§ GOAL OF THE EXERCISE
Using the WaDeNet abstract, answer these questions.
1. What does WaDeNet embed within its architecture in order to incorporate spectral features?
2. By what average percentage does its accuracy increase when compared to the existing state of the art models?
3. According to the first sentence of the abstract, for which two specific tasks, given as examples, are modules individually optimized?

[SOURCE TEXT]

WaDeNet: Wavelet Decomposition based CNN for Speech Processing

Abstract

Existing speech processing systems consist of different modules, individually optimized for a specific task such as acoustic modelling or feature extraction. In addition to not assuring optimality of the system, the disjoint nature of current speech processing systems make them unsuitable for ubiquitous health applications. We propose WaDeNet, an end-to-end model for mobile speech processing. In order to incorporate spectral features, WaDeNet embeds wavelet decomposition of the speech signal within the architecture. This allows WaDeNet to learn from spectral features in an end-to-end manner, thus alleviating the need for feature extraction and successive modules that are currently present in speech processing systems. WaDeNet outperforms the current state of the art in datasets that involve speech for mobile health applications such as non-invasive emotion recognition. WaDeNet achieves an average increase in accuracy of 6.36% when compared to the existing state of the art models. Additionally, WaDeNet is considerably lighter than a simple CNNs with a similar architecture.

[/SOURCE TEXT]
[RECORDS PROVIDED]

{"compound": "cubic Co2MnAl(111) covered by hexagonal YGa2(10-11)", "method": "ML-r2SCAN+rVV10", "remark": "this method failed a lab check", "interface separation energy [J/m^2]": 3.51}
{"compound": "tetragonal NbGa3(112) covered by cubic TiN(100)", "method": "ML-r2SCAN+rVV10", "remark": "this method failed a lab check", "interface separation energy [J/m^2]": 1.72}
{"compound": "rhombohedral PtTe(0001) covered by cubic Ta(110)", "method": "ML-r2SCAN+rVV10", "remark": "this method failed a lab check", "interface separation energy [J/m^2]": 2.36}
{"compound": "cubic PdAs2(100) covered by tetragonal LuVO4(100)", "method": "ML-r2SCAN+rVV10", "remark": "this method failed a lab check", "interface separation energy [J/m^2]": 0.60}
{"compound": "cubic ZnAl2O4(110) covered by cubic ScPt(110)", "method": "ML-r2SCAN+rVV10", "remark": "this method failed a lab check", "interface separation energy [J/m^2]": 2.35}
{"compound": "P-6m2 GaSe(0001) on P42/mnm FeGa3(111)", "method": "ML-r2SCAN+rVV10", "remark": "this method failed a lab check", "interface separation energy [J/m^2]": 0.40}
{"compound": "rhombohedral Al2O3(01-12) covered by cubic ScRh3(110)", "method": "ML-r2SCAN+rVV10", "remark": "this method failed a lab check", "interface separation energy [J/m^2]": 1.84}
{"compound": "F-43m InP(110) on F-43m ZnTe(100)", "method": "ML-r2SCAN+rVV10", "remark": "this method failed a lab check", "interface separation energy [J/m^2]": 0.75}
{"compound": "cubic Mg2GeO4(110) covered by cubic LuRh2(110)", "method": "ML-r2SCAN+rVV10", "remark": "this method failed a lab check", "interface separation energy [J/m^2]": 3.17}
{"compound": "hexagonal HfB2(0001) covered by rhombohedral KErTe2(0001)", "method": "ML-r2SCAN+rVV10", "remark": "this method failed a lab check", "interface separation energy [J/m^2]": 0.59}
{"compound": "P21/m PbTi3O7(101) on Fm-3m Rb2S(110), fit 2", "method": "ML-r2SCAN+rVV10", "remark": "this method failed a lab check", "interface separation energy [J/m^2]": 0.86}
{"compound": "rhombohedral Bi(01-12) covered by orthorhombic Nb3B4(001)", "method": "ML-r2SCAN+rVV10", "remark": "this method failed a lab check", "interface separation energy [J/m^2]": 2.38}
{"compound": "cubic AlSb(100) covered by tetragonal Y2BiO2(103)", "method": "ML-r2SCAN+rVV10", "remark": "this method failed a lab check", "interface separation energy [J/m^2]": 1.15}
{"compound": "cubic BeSe(110) covered by cubic MgAl2O4(110)", "method": "ML-r2SCAN+rVV10", "remark": "this method failed a lab check", "interface separation energy [J/m^2]": 1.53}
{"compound": "cubic SrS(100) covered by tetragonal Pt2Si(101)", "method": "ML-r2SCAN+rVV10", "remark": "this method failed a lab check", "interface separation energy [J/m^2]": 0.99}
{"compound": "rhombohedral LaCuO2(01-12) covered by trigonal HfS2(0001)", "method": "ML-r2SCAN+rVV10", "remark": "this method failed a lab check", "interface separation energy [J/m^2]": 0.44}
{"compound": "tetragonal PdSe(001) covered by rhombohedral Ba2NF(0001)", "method": "ML-r2SCAN+rVV10", "remark": "this method failed a lab check", "interface separation energy [J/m^2]": 1.17}
{"compound": "orthorhombic Ga(100) covered by orthorhombic Cu3Al(100)", "method": "ML-r2SCAN+rVV10", "remark": "this method failed a lab check", "interface separation energy [J/m^2]": 2.05}
{"compound": "hexagonal ZnS(10-10) [4H polytype] covered by trigonal Sb2Te(0001)", "method": "ML-r2SCAN+rVV10", "remark": "this method failed a lab check", "interface separation energy [J/m^2]": 0.36}
{"compound": "cubic BaO(100) covered by hexagonal LaCu2(0001)", "method": "ML-r2SCAN+rVV10", "remark": "this method failed a lab check", "interface separation energy [J/m^2]": 1.06}
{"compound": "tetragonal Sr4As2O(001) covered by hexagonal SrIn2P2(0001)", "method": "ML-r2SCAN+rVV10", "remark": "this method failed a lab check", "interface separation energy [J/m^2]": 1.03}
{"compound": "Pm-3m HoMg(100) on I-42d CdSiAs2(110)", "method": "ML-r2SCAN+rVV10", "remark": "this method failed a lab check", "interface separation energy [J/m^2]": 2.80}
{"compound": "cubic LiI(110) covered by cubic BaSnO3(100)", "method": "ML-r2SCAN+rVV10", "remark": "this method failed a lab check", "interface separation energy [J/m^2]": 0.84}
{"compound": "P63/mmc Al5C3N(0001) on Fm-3m LiH(100)", "method": "ML-r2SCAN+rVV10", "remark": "this method failed a lab check", "interface separation energy [J/m^2]": 0.62}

[/RECORDS PROVIDED]

§ SOLUTION FOR THIS PROBLEM
1. Wavelet decomposition of the speech signal.
2. 6.36%.
3. Acoustic modelling and feature extraction.